Keala Kennelly’s undoubtedly spent the past four months checking big wave forecasts for Maverick’s, wondering if or when the World Surf League would give the green light for the 2018/2019 Maverick’s Challenge. That green light, as we all know now, never came. And so Kennelly sat at the top of the Big Wave World Tour rankings from the end of November, when she won the Jaws Challenge until the WSL finally handed her the first world title trophy of her long, accomplished career.
“I don’t know how I’m gonna feel about that,” she told The Inertia back in November after the Jaws contest. “I’ll take it because I’ve put in a lot of work and I’ve tried really hard to win that (world title) on the ‘CT and the Big Wave Tour and it’s slipped through my fingers so many times.”
It’s with that context we’re reminded that for KK, this championship was an accomplishment decades in the making.
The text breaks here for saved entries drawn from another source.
Computed properties of B6PN5 (P31m)

B6PN5 was derived from BN (P63mc) by replacing 16.7% of the N by P in an ordered pattern.

The geometry is from PBEsol (420 eV cutoff) under symmetry constraints. Single-point runs followed with r2SCAN.

Computing times, on virtual CPUs of a shared Intel Xeon (Granite Rapids) server
Method | k-points | One run
PBEsol | 6×7×7 | 35 s on 1 CPU
r2SCAN | 6×7×7 | 41 s on 1 CPU
One run is the wall time to compute the 12-atom cell from scratch, at fixed geometry with those k-points, plus any analysis of its bands, orbitals and charges, which differs between methods.

The formation energy's elemental references include orthorhombic P.

Property | PBEsol | r2SCAN
Band gap (eV) | 3.41 | 4.00
Formation energy (eV/atom) | −0.868 | n/a
Volume per atom (Å³) | 6.78 | n/a
Mean static permittivity | 7.7 | n/a
Bulk modulus (GPa) | 319 | n/a

In PBEsol the gap is direct in this ordered cell; the valence edge is mainly N p, P p and B p; the conduction edge is mainly B p. The tight-binding model GFN1-xTB disagrees on the band gap, giving 5.41 eV.

At 0 K, PBEsol finds no imaginary vibration at the zone centre. Its PBEsol energy of mixing from BN and BP in the P63mc structure is +313 meV/atom.

The crystal is trigonal (P31m). Its primitive cell in POSCAR format:
B6PN5
1.0
0 0 4.4106
0 4.6136 0
-3.9955 2.3068 0
B P N
6 1 5
Direct
0.045 0.3333 0.6667
0.9949 0.6667 0
0.9949 0 0.3333
0.4885 0.3333 0.0436
0.4885 0.7103 0.2897
0.4885 0.9564 0.6667
0.6268 0.3333 0.6667
0.622 0.6667 0
0.622 0 0.3333
0.1263 0.3333 0.0148
0.1263 0.6815 0.3185
0.1263 0.9852 0.6667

Crystal record: La4SnS3 (I4/mmm)

La4SnS3 was derived from La4SnSe3 (I4/mmm) by replacing Se by S.

How was it computed?
We optimised the atoms and lattice with plane-wave r2SCAN in our DFT code, keeping the symmetry. For comparison we relaxed it with the hybrid HSE06 (our DFT code), PBEsol (our DFT code) and the machine-learned potential PET-OMat-S.

Computing times, on virtual CPUs of a shared AMD EPYC server
Method | k-points | One run
r2SCAN (our DFT code) | 9×9×9 | 1.7 min on 1 CPU
PBEsol (our DFT code) | 9×9×9 | 70 s on 1 CPU
r2SCAN+D3(BJ) (our DFT code) | 9×9×9 | 91 s on 2 CPUs
OFR2 (VASP) | 9×9×9 | not given
HSE06 (our DFT code) | 7×7×7 | 73 s on 8 CPUs
PET-OMat-S | n/a | under 1 s on 1 CPU
One run is the wall time to compute the 8-atom cell from scratch, at fixed geometry with those k-points, plus any analysis of its bands, orbitals and charges, which differs between methods.

The formation energy's elemental references include the S8 molecule. HSE06 tends to make a metal's bands too wide and its moments too large, so a GGA is often nearer to measurement. The density of states is a broadened average over interpolated bands, and can be 20% or more from the value at the Fermi level itself.

Where are the atoms?
The crystal is tetragonal (I4/mmm). Its primitive cell in fractional coordinates:
a, b, c = 7.455, 7.455, 7.455 Å; α, β, γ = 131.68°, 131.68°, 70.74°
S 0.5 0.5 0
S 0.75 0.25 0.5
S 0.25 0.75 0.5
Sn 0 0 0
La 0.5 0 0.5
La 0 0.5 0.5
La 0.2587 0.2587 0
La 0.7413 0.7413 0

What does the calculation predict?
Property | r2SCAN | HSE06 | PBEsol | PET-OMat-S
Formation energy (eV/atom) | −2.034 | −1.958 | −1.821 | −1.768
Volume per atom (Å³) | 28.30 | 27.93 | 26.97 | 28.15
Bulk modulus (GPa) | n/a | 70 | 73 | 66
Density of states within 0.4 eV of E_F (states/eV per atom) | 0.44 | 0.35 | 0.46 | n/a
Shear modulus (GPa) | n/a | 41 | 39 | 34
Debye temperature from elasticity (K) | n/a | 291 | 283 | 268

It has no band gap in r2SCAN. It has none in HSE06 either.

What is known of its stability?
At 0 K, r2SCAN finds no imaginary vibration at the zone centre.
Crystal record: In2Al2PNSb2 (P3m1)

This crystal was derived from InAlAsSb (P3m1; itself made from InAs by substitution) by replacing As by N, then making a 1 + 1 superlattice of N and P (0001) planes (on the ordered crystal's own axes).

We optimised the atoms and lattice with plane-wave PBEsol in VASP, keeping the symmetry. We then ran r2SCAN (VASP) on the result. For comparison we relaxed it with the machine-learned potential SevenNet-0.

Computing times, on virtual CPUs of a shared server
Method | k-points | One run
PBEsol (VASP) | 11×11×3 | 2.1 min on 2 CPUs
r2SCAN (VASP) | 11×11×3 | 5.5 min on 2 CPUs
SevenNet-0 | n/a | under 1 s on 1 CPU
One run is the wall time to compute the 8-atom cell from scratch, at fixed geometry with those k-points, plus any analysis of its bands, orbitals and charges, which differs between methods.

The density of states is a broadened average over interpolated bands, and can be 20% or more from the value at the Fermi level itself. The formation energy's elemental references include orthorhombic P.

The crystal is trigonal (P3m1). Its primitive cell in extended XYZ format, in Å:
8
Lattice="4.0876 0 0 -2.0438 3.54 0 0 0 13.4983" pbc="T T T"
Al 2.044 1.18 0.072
Al 2.044 1.18 7.308
P 2.044 1.18 2.438
N 2.044 1.18 9.171
In 0 0 3.338
In 0 0 9.667
Sb 0 0 6.141
Sb 0 0 12.498

Method | Formation energy (eV/atom) | Volume per atom (Å³) | Bulk modulus (GPa) | Density of states within 0.4 eV of E_F (states/eV per atom)
PBEsol | −0.051 | 24.42 | n/a | 0.16
SevenNet-0 | −0.087 | 25.40 | 51 | n/a
r2SCAN | n/a | n/a | n/a | 0.12

It has no band gap in PBEsol.

At 0 K, SevenNet-0 finds it unstable, with imaginary vibration in a supercell of 32 atoms (down to 108i cm⁻¹).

When Kennelly was recognized at the WSL Awards over the weekend, she acknowledged what that all means for surfing and for women.
“I needed to dream bigger because when I was 25, I was hiding in the closet, soaked in shame, living in fear, and I hated myself because I did not think you could be world champion and gay at the same time,” she said in front of her peers. “I needed to dream bigger because now I get to be the first openly gay world champion*. I get to be proud of who I am and I get to love myself exactly as I am, not as people would want me to be. And it is my hope that I am going to inspire other LGBT athletes that are suffering in silence to live your truth.”
Editor’s note: An earlier version of this article stated that Keala Kennelly was surfing’s first openly gay world champion, when in fact she is the Big Wave Tour’s first openly gay world champion. Cori Schumacher was the first openly gay surfer to win a professional surfing title in the tour’s current format back in 2010. Kennelly has since retracted her claim saying in part, “To me it’s not about me being the first, it’s about positive change, women uplifting other women.”